DIRECTIONS FOR THIS TASK.
According to the tutorial solutions on regular expressions and Cocol grammars, what does the CHARACTERS section define in Cocol notation?

SOURCE EXTRACT.
******
Tutorial 4 - Solutions

Computer Science 301 - Translators

Tutorial 4 - Regular Expressions and Cocol Grammars - Solutions

(a) Develop a regular expression and/or a Cocol token definition that describes identifiers of the sort used in many programming languages, subject to the restriction that underscores may not appear at the start or end of an identifier. but may appear in the interior of an identifier.

In common RE notation we might write

      RE1  =  letter     = [A-Za-z]
      RE2  =  digit      = [0-9]
      RE3  =  identifier = letter ( letter | digit | underscore+ ( letter | digit ) )*

In Cocol notation we would write something that looks much the same but note that the CHARACTERS section defines sets of characters, not strings!

    CHARACTERS
      letter = "ABCDEFGHIJKLMNOPQRSTUVWXYZabcdefghijklmnopqrstuvwxyz" .
      digit  = "0123456789" .

    TOKENS
      identifier = letter { letter | digit | "_" { "_" } ( letter | digit ) } .

It might be thought that we could write the Cocol definition more simply, as

    TOKENS
      identifier = letter { letter | digit | "_" ( letter | digit ) } .

but this is not quite correct. Can you see why not? What would the equivalent be in common RE notation?
******
AVAILABLE DATA.
Surrogate-model predictions for materials that may not exist.

| Compound | Theory | Remark | Result |
|---|---|---|---|
| junction between ZnSe and AlAs0.125Sb0.875 grown on GaAs(001) | ML-HSE06 + spin-orbit coupling | this method failed a lab check | conduction band step from ZnSe to AlAs0.125Sb0.875 0.0 eV |
| junction between MgS0.375Se0.625 and ZnTe grown on Hg0.5Mg0.5Se(001) | ML-HSE06 + spin-orbit coupling | this method failed a lab check | conduction band step from MgS0.375Se0.625 to ZnTe 0.3 eV |
| Zn0.1875Mg0.8125Se/AlAs on AlP(001) | ML-HSE06 + spin-orbit coupling | this method failed a lab check | conduction band step from Zn0.1875Mg0.8125Se to AlAs -0.1 eV |
| junction between In0.75Ga0.25As0.9375Sb0.0625 and InP grown on GaAs(001) | ML-HSE06 + spin-orbit coupling | this method failed a lab check | conduction band step from In0.75Ga0.25As0.9375Sb0.0625 to InP 0.4 eV |
| junction between Si0.53125Ge0.46875 and AlAs grown on CdSe(001) | ML-HSE06 + spin-orbit coupling | this method failed a lab check | conduction band step from Si0.53125Ge0.46875 to AlAs 0.6 eV |
| junction between In0.625Al0.375As and MgS0.25Se0.75 grown on InP(001) | ML-HSE06 + spin-orbit coupling | this method failed a lab check | conduction band step from In0.625Al0.375As to MgS0.25Se0.75 0.6 eV |
| junction between In0.9375Al0.0625As0.9375Sb0.0625 and In0.25Al0.75Sb grown on ZnTe(110) | ML-HSE06 + spin-orbit coupling | this method failed a lab check | conduction band step from In0.9375Al0.0625As0.9375Sb0.0625 to In0.25Al0.75Sb 1.2 eV |
| junction between In0.375Ga0.625As and Al0.75Ga0.25As0.875P0.125 grown on InP(001) | ML-HSE06 + spin-orbit coupling | this method failed a lab check | conduction band step from In0.375Ga0.625As to Al0.75Ga0.25As0.875P0.125 0.6 eV |
| InAs0.9375Sb0.0625/GaAs0.4375Sb0.5625 on InAs(110) | ML-HSE06 + spin-orbit coupling | this method failed a lab check | conduction band step from InAs0.9375Sb0.0625 to GaAs0.4375Sb0.5625 0.3 eV |
| junction between Si0.5625Ge0.3125Sn0.125 and Si0.125Ge0.875 grown on GaAs(001) | ML-HSE06 + spin-orbit coupling | this method failed a lab check | conduction band step from Si0.5625Ge0.3125Sn0.125 to Si0.125Ge0.875 0.2 eV |
| In0.5625Ga0.4375As/GaAs on InP(110) | ML-HSE06 + spin-orbit coupling | this method failed a lab check | conduction band step from In0.5625Ga0.4375As to GaAs 0.0 eV |
| junction between Si0.25Ge0.75 and Si0.15625Ge0.84375 grown on GaAs(001) | ML-HSE06 + spin-orbit coupling | this method failed a lab check | conduction band step from Si0.25Ge0.75 to Si0.15625Ge0.84375 0.1 eV |
| GaAs0.3125Sb0.6875/In0.5625Al0.4375As on InP(001) | ML-HSE06 + spin-orbit coupling | this method failed a lab check | conduction band step from GaAs0.3125Sb0.6875 to In0.5625Al0.4375As -0.2 eV |
| Zn0.375Cd0.625S/MgS0.75Te0.25 on Ge(110) | ML-HSE06 + spin-orbit coupling | this method failed a lab check | conduction band step from Zn0.375Cd0.625S to MgS0.75Te0.25 1.0 eV |
| junction between Hg0.25Zn0.6875Cd0.0625S0.5Se0.5 and In0.5625Al0.4375As grown on InP(110) | ML-HSE06 + spin-orbit coupling | this method failed a lab check | conduction band step from Hg0.25Zn0.6875Cd0.0625S0.5Se0.5 to In0.5625Al0.4375As 0.5 eV |
| junction between AlSb and In0.375Al0.625As0.375Sb0.625 grown on GaSb(001) | ML-HSE06 + spin-orbit coupling | this method failed a lab check | conduction band step from AlSb to In0.375Al0.625As0.375Sb0.625 -0.3 eV |
| junction between ZnO and Mg0.125Cd0.125Zn0.75O grown on Cd0.25Zn0.75O(0001) | ML-HSE06 + spin-orbit coupling | this method failed a lab check | conduction band step from ZnO to Mg0.125Cd0.125Zn0.75O -0.1 eV |
| GaP0.3125Sb0.6875/Ge on Ge(001) | ML-HSE06 + spin-orbit coupling | this method failed a lab check | conduction band step from GaP0.3125Sb0.6875 to Ge -0.2 eV |
| Al0.375Ga0.625As0.0625Sb0.9375/Al0.75Ga0.25Sb on GaSb(110) | ML-HSE06 + spin-orbit coupling | this method failed a lab check | conduction band step from Al0.375Ga0.625As0.0625Sb0.9375 to Al0.75Ga0.25Sb 0.2 eV |
| junction between GaAs0.125Sb0.875 and In0.6875Ga0.3125P0.5Sb0.5 grown on In0.81Al0.19As(001) | ML-HSE06 + spin-orbit coupling | this method failed a lab check | conduction band step from GaAs0.125Sb0.875 to In0.6875Ga0.3125P0.5Sb0.5 -0.3 eV |
| InP/AlAs0.6875Sb0.3125 on AlAs0.625P0.375(001) | ML-HSE06 + spin-orbit coupling | this method failed a lab check | conduction band step from InP to AlAs0.6875Sb0.3125 0.1 eV |
| junction between Al0.3125Ga0.6875As0.4375Sb0.5625 and In0.625Ga0.375As grown on InP(001) | ML-HSE06 + spin-orbit coupling | this method failed a lab check | conduction band step from Al0.3125Ga0.6875As0.4375Sb0.5625 to In0.625Ga0.375As -0.9 eV |
| junction between In0.6875Al0.3125P and InAs grown on GaAs(001) | ML-HSE06 + spin-orbit coupling | this method failed a lab check | conduction band step from In0.6875Al0.3125P to InAs -0.9 eV |
| junction between Si0.25Ge0.65625Sn0.09375 and Si0.21875Ge0.75Sn0.03125 grown on GaAs(001) | ML-HSE06 + spin-orbit coupling | this method failed a lab check | conduction band step from Si0.25Ge0.65625Sn0.09375 to Si0.21875Ge0.75Sn0.03125 0.0 eV |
******
ANSWER BOX.
Sets of characters, not strings.